HARVARD OFFICIALS HAVE FOUND few things more vexing than trying to devise an enlightened policy on campus alcohol use. Disturbed by occasional incidents in which drunken students have scuffled with police or with one another, administrators feel they must do something: The Administrative Board "admonished" seven students last year for "drunk and disorderly behavior" and required one to withdraw. But divining a policy to govern less blatant cases of abuse really makes administrators squirm. At the core of the issue is the tension between the College's role as a haven for individual liberty and free expression and as a shaper of values, So it is not surprising that officials are reluctant to tamper with alcohol regulations. They act only when they must, like when Massachusetts jacked the state's drinking age up to 20 three years ago.

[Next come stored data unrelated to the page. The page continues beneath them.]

First-principles data

Calculations on Zn substituting for Ag in AgCuGa4 (space group P4/mmm) (1 in 4) with DFT (PBEsol) yield a density of states within about 0.4 eV of the Fermi energy of 0.301 states/eV per atom.
With DFT (r2SCAN), we obtain for monoclinic BaAg$_{12}$ (space group C2/m) (remark: doubtful) a density of states within about 0.4 eV of the Fermi energy of 0.264 states/eV per atom.
Calculations on a molybdenum substitutional on cobalt (Mo$_{\mathrm{Co}}$) in CaF2-type cobalt disilicide (1 in 8) with DFT (PBEsol) yield a density of states within about 0.4 eV of the Fermi energy of 0.279 states/eV per atom.
Calculations on neutral interstitial hydrogen (H$_{\mathrm{i}}$) in rhombohedral Hf$_4$NbCN$_4$ (space group R3m) (30-atom cell) with HSEsol yield a density of states within about 0.4 eV of the Fermi energy of 0.256 states/eV per atom.
With r²SCAN+rVV10, we obtain for monoclinic NbW$_4$S$_8$Se$_2$ (space group Cm) a density of states within about 0.4 eV of the Fermi energy of 0.241 states/eV per atom.
With hybrid DFT (HSE06), we obtain for tetragonal Ta$_3$Nb$_2$Au (space group P4/mmm) a density of states within about 0.4 eV of the Fermi energy of 0.785 states/eV per atom.
With DFT (PBEsol), we obtain for a selenium substitutional on tellurium (Se$_{\mathrm{Te}}$) in hexagonal Y$_4$As$_3$Te (space group P6$_3$/mmc) (1 in 6) a density of states within about 0.4 eV of the Fermi energy of 0.243 states/eV per atom.
With hybrid DFT (HSE06), we obtain for monoclinic Y$_4$CSeS$_2$ (space group P2/m) a density of states within about 0.4 eV of the Fermi energy of 0.238 states/eV per atom, a modulus of rigidity (Hill average) of 66.23 GPa, a Young's modulus E in the Hill approximation of 161.9 GPa and a Poisson's ratio ν$_H$ in the Hill approximation of 0.222.
With r²SCAN+SOC, we obtain for rhombohedral Sc$_5$Ti$_3$N$_8$ (space group R$\bar{3}$m) a density of states within about 0.4 eV of the Fermi energy of 0.263 states/eV per atom.
Calculations on a neutral vacant hafnium site (Va$_{\mathrm{Hf}}$) in tetragonal Hf$_4$SnGe (space group P4/mcc) (24-atom cell) with DFT (PBEsol) yield a density of states within about 0.4 eV of the Fermi energy of 0.700 states/eV per atom.
Calculations on a tungsten substitutional on molybdenum (W$_{\mathrm{Mo}}$) in cubic Mo$_4$GaS$_8$ (space group F$\bar{4}$3m) (25% W) with DFT (r2SCAN) (remark: doubtful: the cells may differ in a second way, such as a distortion that only some of them made, so their differences needn't come from the stated change) yield a density of states within about 0.4 eV of the Fermi energy of 0.274 states/eV per atom and an electron spin polarization in an energy window around E$_F$ of -17.86 %.
With mTASK, we obtain for neutral interstitial nitrogen (N$_{\mathrm{i}}$) in orthorhombic vanadium monoboride (space group Pnma) (32-atom cell) a density of states within about 0.4 eV of the Fermi energy of 0.298 states/eV per atom.
With HSE12s, we obtain for a neutral vacant germanium site (Va$_{\mathrm{Ge}}$) (next to 4 Si) in orthorhombic Si$_2$GeSn (space group Pmm2) (32-atom cell) a density of states within about 0.4 eV of the Fermi energy of 0.141 states/eV per atom.
Calculations on trigonal Zr$_2$O (space group P312) with r²SCAN+D3(BJ) yield a density of states within about 0.4 eV of the Fermi energy of 0.402 states/eV per atom.
Calculations on a chlorine substitutional on oxygen (Cl$_{\mathrm{O}}$) in rhombohedral Ca$_3$ZnO (space group R$\bar{3}$m) (1 in 7) with DFT-LDA yield a density of states within about 0.4 eV of the Fermi energy of 0.657 states/eV per atom.
With DFT-LDA, we obtain for Pt4ZnCd2Al (space group Fmm2) a density of states within about 0.4 eV of the Fermi energy of 0.249 states/eV per atom.
Calculations on a gold substitutional on copper (Au$_{\mathrm{Cu}}$) in L12 PdCu$_3$ (3.7% Au) with DFT (PBEsol) yield a density of states within about 0.4 eV of the Fermi energy of 0.379 states/eV per atom.
With DFT-LDA, we obtain for tetragonal V$_3$CrPt$_4$ (space group I4/mmm) a density of states within about 0.4 eV of the Fermi energy of 0.841 states/eV per atom, an electron spin polarization in an energy window around E$_F$ of 1.42 %, a highest spin magnetic moment among all atomic sites of 1.134 Bohr magnetons and a mixing energy relative to VPt and CrPt in the P4/mmm structure of -12.23 meV per atom.
With hybrid DFT (HSE06), we obtain for a lead substitutional on tantalum (Pb$_{\mathrm{Ta}}$) in trigonal TaNbW$_4$ (space group P$\bar{3}$m1) (1 in 6) a density of states within about 0.4 eV of the Fermi energy of 0.393 states/eV per atom.
With r²SCAN+SOC, we obtain for a neutral vacant tellurium site (Va$_{\mathrm{Te}}$) (7-fold site) in orthorhombic Sc$_7$Ge$_2$Te$_2$ (space group Imm2) (33-atom cell) a density of states within about 0.4 eV of the Fermi energy of 0.920 states/eV per atom.
With DFT (r2SCAN), we obtain for moncheite (platinum ditelluride) a density of states within about 0.4 eV of the Fermi energy of 0.364 states/eV per atom.
With r²SCAN+D3(BJ)-ATM, we obtain for a neutral vacant vanadium site (Va$_{\mathrm{V}}$) in tetragonal V$_2$Rh$_9$Al (space group P4/mmm) (48-atom cell) a density of states within about 0.4 eV of the Fermi energy of 0.840 states/eV per atom.
Calculations on tetragonal VPd$_5$As (space group P4/mmm) with r²SCAN+D3(BJ)-ATM yield a density of states within about 0.4 eV of the Fermi energy of 0.511 states/eV per atom, an electron spin polarization in an energy window around E$_F$ of 57.00 % and a highest spin magnetic moment among all atomic sites of 2.077 Bohr magnetons.
With TM, we obtain for a silicon substitutional on carbon (Si$_{\mathrm{C}}$) (site 3 of 3) in tetragonal Zr$_8$C$_4$O (space group P$\bar{4}$m2) (1 in 8) a density of states within about 0.4 eV of the Fermi energy of 0.555 states/eV per atom.
With r²SCAN+SOC, we obtain for Ba2CuGa3Al4 (space group C222) a density of states within about 0.4 eV of the Fermi energy of 0.337 states/eV per atom.
Calculations on a neutral fluorine self-interstitial (F$_{\mathrm{i}}$) in trigonal potassium hexafluoroiridate(IV) (space group P$\bar{3}$m1) (27-atom cell) with DFT (PBEsol) yield a density of states within about 0.4 eV of the Fermi energy of 0.380 states/eV per atom, an electron spin polarization in an energy window around E$_F$ of -56.98 %, a total spin magnetic moment of the cell of 2 Bohr magnetons and a highest spin magnetic moment among all atomic sites of 0.556 Bohr magnetons.
Calculations on trigonal CaYNi$_2$As$_2$ (space group P$\bar{3}$m1) with WC yield a density of states within about 0.4 eV of the Fermi energy of 0.565 states/eV per atom.
Calculations on orthorhombic Sr$_4$PdAu$_3$ (space group Pmm2) with DFT (r2SCAN) yield a density of states within about 0.4 eV of the Fermi energy of 0.496 states/eV per atom.
Calculations on neutral interstitial nitrogen (N$_{\mathrm{i}}$) in hexagonal LaFe$_3$Ge$_2$ (space group P6$_3$/mmc) (36-atom cell) with r²SCAN+rVV10 yield a density of states within about 0.4 eV of the Fermi energy of 0.617 states/eV per atom, an electron spin polarization in an energy window around E$_F$ of -27.15 % and a highest spin magnetic moment among all atomic sites of 2.850 Bohr magnetons.
With DFT (r2SCAN), we obtain for a neutral Li interstitial in PbFCl-type EuOCl (space group P4/nmm) (24-atom cell) a density of states within about 0.4 eV of the Fermi energy of 0.511 states/eV per atom, an electron spin polarization in an energy window around E$_F$ of 100 %, a total spin magnetic moment of the cell of 49 Bohr magnetons and a highest spin magnetic moment among all atomic sites of 5.975 Bohr magnetons.
With hybrid DFT (HSE06), we obtain for an aluminum substitutional on iron (Al$_{\mathrm{Fe}}$) (site 1 of 4) in trigonal Fe$_2$Co$_3$ (space group P3m1) (25% Al) a density of states within about 0.4 eV of the Fermi energy of 0.368 states/eV per atom, an electron spin polarization in an energy window around E$_F$ of -37.92 %, a total spin magnetic moment of the cell of 20.18 Bohr magnetons and a highest spin magnetic moment among all atomic sites of 3.258 Bohr magnetons.
With DFT (PBEsol), we obtain for hexagonal Gd$_2$Ni$_{12}$As$_7$ (space group P$\bar{6}$) a density of states within about 0.4 eV of the Fermi energy of 0.618 states/eV per atom, an electron spin polarization in an energy window around E$_F$ of -7.76 % and a highest spin magnetic moment among all atomic sites of 6.978 Bohr magnetons.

Simulation summary

[rev-vdW-DF2] clean Si(001)-2×1, band of the Si-H stretch of SiH bonded to three Si (one mode per cell) at the reacting site after the step SiH3CH3(g) → SiH2CH3* + H* (at neighbouring atoms of two dimers in one row (bare Si and bare Ge)), 2.4 nm² cell (remark: the product may have lower forms): harm. freq. = 2062 cm-1
[HSE06-D3(BJ)] (0001)-oriented α-Al₂O₃ with a hydroxylated surface (15.3 bridging OH sites/nm²), band of the O-H stretch of OH bonded to two Al (the higher in wavenumber of 2 such; 3 modes per cell) at the reacting site before the step O-H* + SiMe3Cl → O-SiMe3* + HCl, simulation cell of 1.4 nm² (remark: such values missed their lab check in r2SCAN+rVV10): intensity-weighted mean harmonic frequency = 3936 cm-1
[RPBE at r2SCAN's lattice] ferroelectric orthorhombic HfO₂, nearest-neighbor Hᵢ–v_O pair, charge +1, at a 3-fold site of O, C1 symmetry, local vibrational mode: the 3rd highest of 3 (remark: the H fills the vacancy; may lie within the host's longitudinal optical band): harm. freq. = 794 cm-1
[rev-vdW-DF2] β-Si3N4(0001) with 6.0 F and 6.0 NH per nm², band of the N-H stretch of NH bonded to two Si (9 modes per cell), simulation cell of 1.5 nm² (remark: such values missed their lab check in r2SCAN+rVV10): intensity-weighted mean harmonic frequency = 3428 cm-1
[DFT (r2SCAN)] quartz (SiO₂) in P3₂21, nearest-neighbor Hᵢ–Hf_Si pair, charge -1, C1 symmetry, local vibrational mode: the 4th highest of 4, mostly of atoms other than the defect's H, in a phonon gap (remark: its lab check passed, but had no case like this): harm. freq. = 913 cm-1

Until several months ago, administrators had reason to be happy; The drinking codes they had so laboriously crafted in 1978 remained a good compromise that inspired little grumbling. Under a broad interpretation of state law, House masters could allow alcohol at parties in House facilities, so long as they were restricted to House members and their guests. Not that the College wanted to discourage campus-wide camaraderie: It was just that if all undergraduates could show up and drink, the master's tenuous legal status as a surrogate parent for his House members would lose its validity. That approach didn't bother students much; so many masters exercised a salutary and complete neglect of the codes to make interhouse booze bashes almost weekly occurrences.
But that arrangement hinged on the fact that Archie C. Epps III, dean of students, had no idea the rule was only sporadically enforced. Earlier this term, Epps said he was aware of only one case in the last three years in which alcohol was served at a House party open to students from other Houses; he has since learned differently. Some masters say Epps first became aware of the violations after students in several Houses that had enforced the rules to the letter complained to him. Another theory has Epps learning of the violations in the wake of a Mather House incident this fall in which a student at a party with alcohol fell down a staircase and cracked his head open.
Either way, Epps now means business. If you don't believe that, just ask the students of Quincy and Mather Houses-Epps recently denied them alcohol permits for open Halloween parties that you could have found in at least a handful of Houses last year. Dean Fox allow that "It's apparent there have been come inconsistencies" in how masters applied the policy in the past; as a result, Epps is now acting to insure that no House steps outside the policy and that Harvard is not susceptible to charges of flouting the law. When the House masters meet together next week, to review alcohol policy, they will almost certainly emerge with renewed pledges to obey the no-alcohol-at-open-parties rule. This, time, they agree, Epps will make sure they mean it.
THE PROBLEM WITH the tough new approach is that it will never stamp out excessive drinking; it will merely rechannel it "into bars and onto streets," in one master's words. Harvard's cautious policy of forbidding all interhouse drinking will keep it on the right side of the law. Yet in pushing drinking away from the relatively controlled environment of House parties--where masters are expected to be present if alcohol rears its ugly head--the College's get-tough policy only redirects it to where it is most dangerous. The state's 20-year-old drinking age law actually led to an increased incidence of drunken driving accidents among teenagers. Harvard's new efforts to enforce its drinking policy and to keep the law off the University's collective back, ironically, could be equally counterproductive.
An unintended casualty of the suddenly strict enforcement of the alcohol codes will be the impact on interhouse mixing. Like it or not, students will choose a wet party over a dry one. By confining alcohol to in-House gatherings and parties in student rooms, the College effectively cordons off students from those in other House-at least on Friday and Saturday nights. Already the Student Assembly has cited grave problems organizing College-wide dances because of the alcohol ban. At an institution where separatism has emerged as a key problem in recent years, that impact is ironic indeed. Harvard can try all it wants to bridge the racial and other gaps separating the Houses. But if its policies towards activities as central to the student social environment as parties work to keep Houses apart, it will never succeed.
ONE SOLUTION DOES exist that most students and some masters seem to feel would put teeth into Harvard's policy, keep it absolutely legal, and foster none of the separatism encouraged by the tactics Epps has selected. Allow alcohol at interhouse parties-but serve it only in separate rooms to enter which students would have to show proof of age. Students would be forbidden to bring alcohol from that room.
Though some Student Assembly members, in criticizing Epps' "too restrictive" approach, have called for that policy, administrative approval is unlikely. Dean Fox says the masters rejected the idea three years ago, because they felt it would separate students along age lines and might prove "in-convenient." But separatism on an ephemeral criteria like age seems hardly a big stumbling block. Convenience, it seems, refers to the administration's wish to avoid rethinking a difficult, perhaps "inconvenient," issue like alcohol policy. Maybe the College is right--perhaps its aggressive prohibition on most campus drinking will restore legality to Harvard's alcohol policy with no ill effects. But if a student driven off-campus to drink is ever involved in an ugly incident--and it's all too easy to envision a scenario for one--College administrators could find themselves acing some tough questions.